ROSS PEROT: Well, that’s another question. If you’re not invited to go on anybody’s television show, you can’t go. And if the television ad works won’t sell you time–I tried to buy time on campaign finance reform; I’ve tried to buy time on the balanced budget, and they wouldn’t sell time. So you can only have a high profile if you have the opportunity. So we have had a chance now here recently to speak out and we are. And while you’re on these percentages that I got in the two elections, remember that the reason we didn’t get that far in ’96 is that the two presidential candidates, not the debate commissioners–Clinton and Dole–decided that I should not be in the debates and cut a deal. Now, if that has anything to do with politics, as it should be in America–I don’t think it does–if that is constitutional–and I’m sure it’s not–and we’re going to test that to see. The whole system is set up now so that only the two parties totally control, they totally control the Federal Election Commission; they totally control the Debate Commission; and they allow the candidates to blatantly come in from the two parties and tell the commissioners what to do.

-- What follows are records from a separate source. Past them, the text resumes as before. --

Computed values

Within HISS + one-dimensional multiphonon theory with HSE06 coupling, an interstitial carbon atom in monoclinic hafnia (total spin moment of 1 μB in the -1 charge state and 0 μB in the -2 charge state, with a metastable structure in the -1 charge state) (remark: one charge is never the lowest (negative U); depends on where the coupling is taken; such values missed their lab check badly, and real capture can be far faster) is found to have a direct multiphonon electron capture cross-section at 300 K, charge state -1 of 1.8e-20 cm².
Within HSE06 + one-dimensional multiphonon theory, an interstitial iridium atom in 4H-silicon carbide (μ_tot(q = +3) = 0 μB, μ_tot(q = +2) = 1 μB) (remark: one charge is never the lowest (negative U); the carrier changes its orbital on the way; the repulsion is overstated; such values missed their lab check badly, and real capture can be far faster) is found to have a hole-capture cross section of the +2 charge state at 300 K, direct multiphonon process of 1.2e-22 cm², a hole-capture cross section of the +2 charge state at 150 K, direct multiphonon process of 1.7e-24 cm², a hole-capture cross section of the +2 charge state at 450 K, direct multiphonon process of 1.4e-21 cm², a direct multiphonon rate coefficient for hole capture at T = 300 K into the defect with initial charge q = +2 of 1.1e-15 cm³/s and an activation energy of the hole capture cross section near 300 K for charge state +2 of 0.16 eV.
Interstitial O in wurtzite GaN [P63mc] (net spin 1 μB at charge -1 and 0 μB at charge -2, in a metastable form at charge -1) was studied in DD-r²SCAN + one-dimensional multiphonon theory with HSE06 coupling (remark: one charge is never the lowest (negative U); the carrier changes its orbital on the way; depends on where the coupling is taken; such values missed their lab check badly, and real capture can be far faster), where its direct multiphonon electron capture cross-section at 300 K, charge state -1 equals 1.1e-18 cm².
Within HSE06 + one-dimensional multiphonon theory, a vacancy of In in InGaZnO4 [P2/m] (with its cations ordered, on the In site with 6 O neighbours at a mean 2.19 Å, net spin 1 μB at charge 0 and 2 μB at charge -1, in a metastable form at charge 0) (remark: may be a broken-symmetry spin state; one charge is never the lowest (negative U); the carrier changes its orbital on the way; from an extrapolated curve; other routes probably dominate; near or past the s-wave limit, so it only shows fast capture; such values missed their lab check badly, and real capture can be far faster) is found to have a hole-capture cross section of the -1 charge state at 300 K, direct multiphonon process of 3.4e-15 cm², a hole-capture cross section of the -1 charge state at 150 K, direct multiphonon process of 2.4e-15 cm², a hole-capture cross section of the -1 charge state at 450 K, direct multiphonon process of 3.8e-15 cm², a direct multiphonon rate coefficient for hole capture at T = 300 K into the defect with initial charge q = -1 of 2.8e-08 cm³/s and an activation energy of the hole capture cross section near 300 K for charge state -1 of 0.01 eV.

{"compound": "stack of monoclinic HfO2(010) between Pt(111) electrodes", "system": "interface 1", "method": "r2SCAN meta-GGA", "remark": "one small model of the interface", "areal density of Pt-Hf bonds from electrode to oxide [per nm²]": 6.6, "mean length of Pt-Hf bonds from electrode to oxide [Å]": 2.91, "areal density of Pt-O bonds from electrode to oxide [per nm²]": 7.5, "mean length of Pt-O bonds from electrode to oxide [Å]": 2.08}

Simulation summary

HSE06 hybrid DFT gives CsYO2 (P63/mmc) a theoretical minimum vertical gap between the valence and conduction bands of 4.50 eV, a theoretical density of 5.74 g/cc and a formation energy ΔEcp relative to the most competing phases of -25 meV atom⁻¹.
r²SCAN+D3 predicts that Cd(OH)2 (Pmn2_1, No. 31) has a net magnetic moment μ of 0.00 μB per atom.
HSE06 hybrid DFT predicts that CrV(BO3)2 (R-3, No. 148) has a volume per atom of 8.8 A^3/atom.
HSEsol gives AgAlS2 (R-3m, No. 166) a theoretical bandgap of 1.82 eV. When AgAlS2 (chalcopyrite, I-42d) is measured, the band gap is 3.13 eV.
r²SCAN+rVV10 gives Bi (I4/mcm, No. 140) a theoretical density of 10.81 g/cc, a formation energy ΔEcp relative to the most competing phases of 106 meV atom⁻¹, a cohesive energy of 2.44 eV/atom and a D(EF) of 0.46 per eV per atom. Experiment gives Bi (R-3m) a density of 9.78 g/cm³ (printed as specific gravity) and a cohesive energy of 2.15 eV per atom (0 K).
r2SCAN meta-GGA predicts that LiPtRhF6 (P-31c, No. 163) has a volume per atom of 12.1 A^3/atom.
r²SCAN+rVV10 predicts that Ba2Ca(BO3)2 (C2/m, No. 12) has a theoretical density of 4.81 g/cc, a formation energy ΔEcp relative to the most competing phases of -39 meV atom⁻¹ and a cohesive energy of 6.46 eV/atom.
optB88-vdW predicts that Li2TcI6 (C2/m, No. 12) has a net magnetic moment μ of 0.00 μB per atom.
r2SCAN meta-GGA gives Ba3La4O9 (R3, No. 146) a volume per atom of 19.8 A^3/atom.
GW (G0W0@r²SCAN) gives NaSr2NI2 (P-3m1, No. 164) (start: r²SCAN) a theoretical bandgap of 2.96 eV.
r2SCAN meta-GGA gives ZrPtSn (Pnma) a theoretical density of 11.16 g/cc, a formation energy ΔEcp relative to the most competing phases of 287 meV atom⁻¹, a cohesive energy of 5.74 eV/atom and a D(EF) of 0.43 per eV per atom.
r2SCAN meta-GGA gives NaLiCrO4 (Imma, No. 74) a theoretical density of 3.13 g/cc, a formation energy ΔEcp relative to the most competing phases of 51 meV atom⁻¹ and a cohesive energy of 4.55 eV/atom.
r²SCAN+rVV10 predicts that Rb3Mg4Sb5O18 (C2, No. 5) (treated as non-magnetic) has a rigidity modulus of 27.1 GPa and an E of 70.1 GPa.
G0W0@HSE06 predicts that RbCaAs (P4/nmm, No. 129) (start: HSE06) has a lowest direct HSE06+G0W0 bandgap of 2.89 eV and a G0W0 offset of the lowest direct gap above the band gap (HSE06 starting point) of 0.17 eV.
GGA-PBE gives NaNiCrF6 (R3) a theoretical minimum vertical gap between the valence and conduction bands of 1.23 eV.
r2SCAN meta-GGA predicts that Mg(HSO4)2·2H2O (P-1, No. 2) has a high-frequency dielectric constant ε∞ (r2SCAN) of 2.28.
r2SCAN meta-GGA gives Ba2Zr2Fe2As4O (I4/mmm, No. 139) a theoretical density of 5.90 g/cc, a formation energy ΔEcp relative to the most competing phases of 76 meV atom⁻¹, a cohesive energy of 4.86 eV/atom and a D(EF) of 0.30 per eV per atom.
r2SCAN meta-GGA predicts that Ba2NiFeO6 (P4/mmm) has a theoretical density of 6.67 g/cc, a cohesive energy of 4.99 eV/atom and a D(EF) of 0.542 per eV per atom.
HSE06 hybrid DFT predicts that Tl2Cu2HfSe4 (C222, No. 21) has a theoretical bandgap of 2.06 eV.
r²SCAN+D4 predicts that Bi2O2Se (C2/m) has a net magnetic moment μ of 0.00 μB per atom.
r2SCAN meta-GGA predicts that ordered TbSe0.5S1.5 (Cc, No. 9) has an E_f of -1.95 eV/atom.
DD-r²SCANH with spin-orbit coupling predicts that BaB4O7 (C2, No. 5) has a lowest direct band-to-band transition energy minus band gap in DD-r2SCANH of 0.14 eV.
G0W0 with the Bethe-Salpeter equation (from r²SCAN) predicts that RbAcS2 (R-3m) (remark: estimated for the indirect exciton, with the direct one at 4.15 eV) has a theoretical optical energy gap from BSE on top of G0W0 of 4.01 eV.
r2SCAN meta-GGA predicts that LiMnPdSn (F-43m) has a site magnetic moment (max.) of 4.16 μB, a μ_0M_s of 0.76 T, a Fermi-level spin polarization magnitude of 21 % and an E(lowest non-FM order) − E(FM) of 102 meV per magnetic atom.
GGA-PBE gives CsCl (F-43m) an E_f of -1.93 eV/atom. In the lab, CsCl (Pm-3m) shows a formation enthalpy of -442.9 kJ/mol (compiled standard enthalpy).
r²SCAN+rVV10 gives NaC4PO3 (Aem2) an E_f of -1.22 eV/atom.
r2SCAN meta-GGA predicts that YZr2H7 (I4_1md, No. 109) has a theoretical density of 4.98 g/cc, a cohesive energy of 3.74 eV/atom and a D(EF) of 0.094 per eV per atom.
GGA-PBE gives K5Hg2 (C2/c, No. 15) (treated as non-magnetic) a volume per atom of 52.3 A^3/atom.
GW (G0W0@r²SCAN) predicts that Sr2NH (R-3m, No. 166) has a theoretical bandgap of 2.98 eV.
r2SCAN meta-GGA predicts that MgFe2CrO6 (Pna2_1, No. 33) has a theoretical bandgap of 0.61 eV.
HSE06 hybrid DFT gives BaTh2O2N2 (R-3m, No. 166) a theoretical bandgap of 2.17 eV.
r2SCAN meta-GGA gives Cs2CdO2 (Pbcn) an E_f of -1.23 eV/atom.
At the rev-vdW-DF2 level, iPrOH adsorbed on bare TiN(111), ending in Ti (coverage 1.08 per nm², intact) (remark: at best metastable, as a reacted form is lower in r2SCAN+rVV10) shows a shortest interfacial O-Ti bond, adsorbate O to substrate Ti of 2.30 Å. At the optB88-vdW level, WOCl$_4$ on unpassivated C54-TiSi$_2$(001) (adsorbed as the whole molecule, 0.64 per square nanometre) (remark: the thin slab distorts; the surface is metastable, as it has a lower form) shows a shortest interfacial O-Ti bond, adsorbate O to substrate Ti of 1.86 Å.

PHIL PONCE: And, sir, when you say–
ROSS PEROT: That’s what we’re working on now. We’re going to clean up this rotten mess that they’ve got in Washington.
PHIL PONCE: And, sir, when you say that you’re going to test that, what exactly do you mean?
ROSS PEROT: That means we have already filed a court case in Washington, for one. There’s going to be another major event on Wednesday of this week in San Francisco. We’ll have a press conference Wednesday at the Sheraton Palace Hotel on Market Street and announce our next major effort. It’s obvious the two parties are not going to solve our country’s problems. We’ve got to go about it in another way. In this first case I just mentioned we obviously have gone to court. We want to take this to court; it will be a constitutional question and no ifs, ands, and buts. There’s no way that any judge could say that having two presidential candidates from the two major parties decide who gets in the debate makes any sense at all. And when you look at how the FEC runs and the way the system is set up now, when we didn’t get in the debate, we went to federal court, and the federal court said under the law you have to first go to the FEC.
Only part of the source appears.